The Most Common Effects of Weak Boundaries
A lack of clear personal or professional boundaries can lead to several types of serious difficulties.
Unhappy Coworkers, Unhappy Family
Let’s face it: if you don’t set and maintain boundaries, you will lose time and intimacy with your family. Yet when you do set limits, you may lose the approval of some coworkers. Either way, you can’t win. When you are tempted to surrender your boundary limits to others’ opinions, remind yourself of what you already know: by trying to please everyone, you please no one. Recently, I saw a sign that underscores this:
I can only please one person per day.
Today is not your day.
Tomorrow doesn’t look good either.
A hard fact of life is that you often must make tough, no-win choices. This truth certainly applies to boundary setting, both in your job and in your home life. Most working professionals face these choices weekly.
On one hand, if you cut out work opportunities and obligations, you will probably not accomplish some of the goals you’ve dreamed of for your career. On the other hand, if you do not preserve your personal and family time, those important parts of your life will suffer.

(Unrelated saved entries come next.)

{"compound": "Hg3ZnS4", "space_group": "#63", "method": "ML-r2SCAN", "hole density of states mass [m_e]": 1.25}
{"compound": "Rb2K3AuP2", "space_group": "#194", "method": "ML-r²SCAN+rVV10", "hole density of states mass [m_e]": 6.1}
{"compound": "Mg2In4TePd2Se4S8", "space_group": "Imma", "method": "ML-r2SCAN", "hole density of states mass [m_e]": 3.06}
{"compound": "potassium hexafluororhenate(IV)", "space_group": "#14", "method": "ML-r²SCAN+rVV10", "hole density of states mass [m_e]": 21.5}
{"compound": "Cu2In2Hf3Se8", "space_group": "#12", "method": "ML-r2SCAN", "hole density of states mass [m_e]": 1.01}
{"compound": "Sr6Gd2YInN8", "space_group": "C222", "method": "ML-r2SCAN", "hole density of states mass [m_e]": 1.38}
{"compound": "H3C2SN2F3", "space_group": "P63/mcm", "method": "ML-r²SCAN+rVV10", "hole density of states mass [m_e]": 5.7}
{"compound": "Be2(BO3)Br", "space_group": "#167", "method": "ML-r2SCAN", "hole density of states mass [m_e]": 6.6}
{"compound": "Rh2TeO6", "space_group": "#58", "method": "ML-r2SCAN", "hole density of states mass [m_e]": 5.6}
{"compound": "Cs2GeSeO6", "space_group": "#146", "method": "ML-r2SCAN", "hole density of states mass [m_e]": 22.2}
{"compound": "RbScV2O7", "space_group": "#5", "method": "ML-r2SCAN", "hole density of states mass [m_e]": 6.4}
{"compound": "C13H14Br2", "space_group": "P-1", "method": "ML-r²SCAN+rVV10", "hole density of states mass [m_e]": 7.2}
{"compound": "RaAs2S4", "space_group": "#9", "method": "ML-r²SCAN+rVV10", "hole density of states mass [m_e]": 3.23}
{"compound": "SrLi4SnPb2Cl12", "space_group": "#2", "method": "ML-r²SCAN+rVV10", "hole density of states mass [m_e]": 2.95}
{"compound": "CaY2In2O7", "space_group": "#136", "method": "ML-r2SCAN", "hole density of states mass [m_e]": 3.06}
{"compound": "Cs3TiTe8", "space_group": "I-42m", "method": "ML-r²SCAN+rVV10", "hole density of states mass [m_e]": 1.82}
{"compound": "Se12H16Ca5S2N28O2", "space_group": "#2", "method": "ML-r²SCAN+rVV10", "hole density of states mass [m_e]": 6.2}
{"compound": "GdBiS2I2", "space_group": "#25", "method": "ML-r²SCAN+rVV10", "hole density of states mass [m_e]": 1.57}
{"compound": "CaGeF4", "space_group": "P4/mmm", "method": "ML-r2SCAN", "hole density of states mass [m_e]": 4.3}
{"compound": "LuPO4", "space_group": "P2/c", "method": "ML-r²SCAN+U", "hole density of states mass [m_e]": 5.1}
{"compound": "Li3Ca4Bi3I5Br9", "space_group": "P-3m1", "method": "ML-r²SCAN+rVV10", "hole density of states mass [m_e]": 2.43}
{"compound": "Y2BiRuO8", "space_group": "Cmmm", "method": "ML-r2SCAN", "hole density of states mass [m_e]": 10.1}
{"compound": "Sr2Ca(NO3)F5", "space_group": "#14", "method": "ML-r²SCAN+U", "hole density of states mass [m_e]": 17.8}
{"compound": "KCu2IrSe4", "space_group": "#4", "method": "ML-r2SCAN", "hole density of states mass [m_e]": 2.83}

Boundary implementation and maintenance is crucial to keeping a proper balance. If you continue on a course of escalating your workload to fifty- or sixty-plus hours a week, serious problems will surface in your marriage, with your children, or with your physical or mental health. It’s not a question of if, but when.
Passive Problem Solving
It is hard to be proactive without boundaries. People who don’t stick to their boundaries will often act like the little Dutch boy who kept scurrying, helter-skelter, trying to halt leaks in the dyke by plugging his finger in one leak after another.
Rarely are people on the offense, proactively solving problems. Most operate on the defense, only reacting to pressures from various sources such as: scrambling to find a plumber for a major pipeline leak instead of repairing it before it reached crisis mode, or not arranging ahead of time for enough cars to carpool to a little league game.
Countless men and women rush from crisis to crisis, from panic to panic, trying to fix problems at work, at home, and elsewhere—all the while neglecting their own personal care time and family commitments.
I saw a cartoon that showed a man walking his dog on a leash, with the dog lifting its leg over a fire hydrant. The quote below the drawing, which I’ve paraphrased here, was priceless:
Ever feel like a fire hydrant, and everyone else is a dog, always using you to meet his own needs?
Many individuals eventually become emotionally-absent “human robots.” They present a positive, outwardly successful shell that says, “I’ve got it all together,” but they have no real life apart from their work.
This phenomenon doesn’t happen only to working professionals. In a 2013 MTV interview, singer Miley Cyrus said, “There’s no life for me other than entertaining.”
Many people, if they are honest, might as well reword Miley’s statement to say, “There’s no life for me other than my job as a [doctor, computer programmer, mechanic, teacher, lawyer, business professional, architect, contractor . . . ].”
I include myself in this “robot” category—my job was my whole life, with few hobbies, limited time for family, and an inadequate social life.
Can you identify with Miley and me? Is your whole life taken over by your work? Do you have a life outside of your career? Do you have any time or energy left after work to do personal or family activities? Because of the demands of your job, you may be tempted to emotionally detach from your family, preoccupying yourself only with things work-related—eventually becoming a human robot.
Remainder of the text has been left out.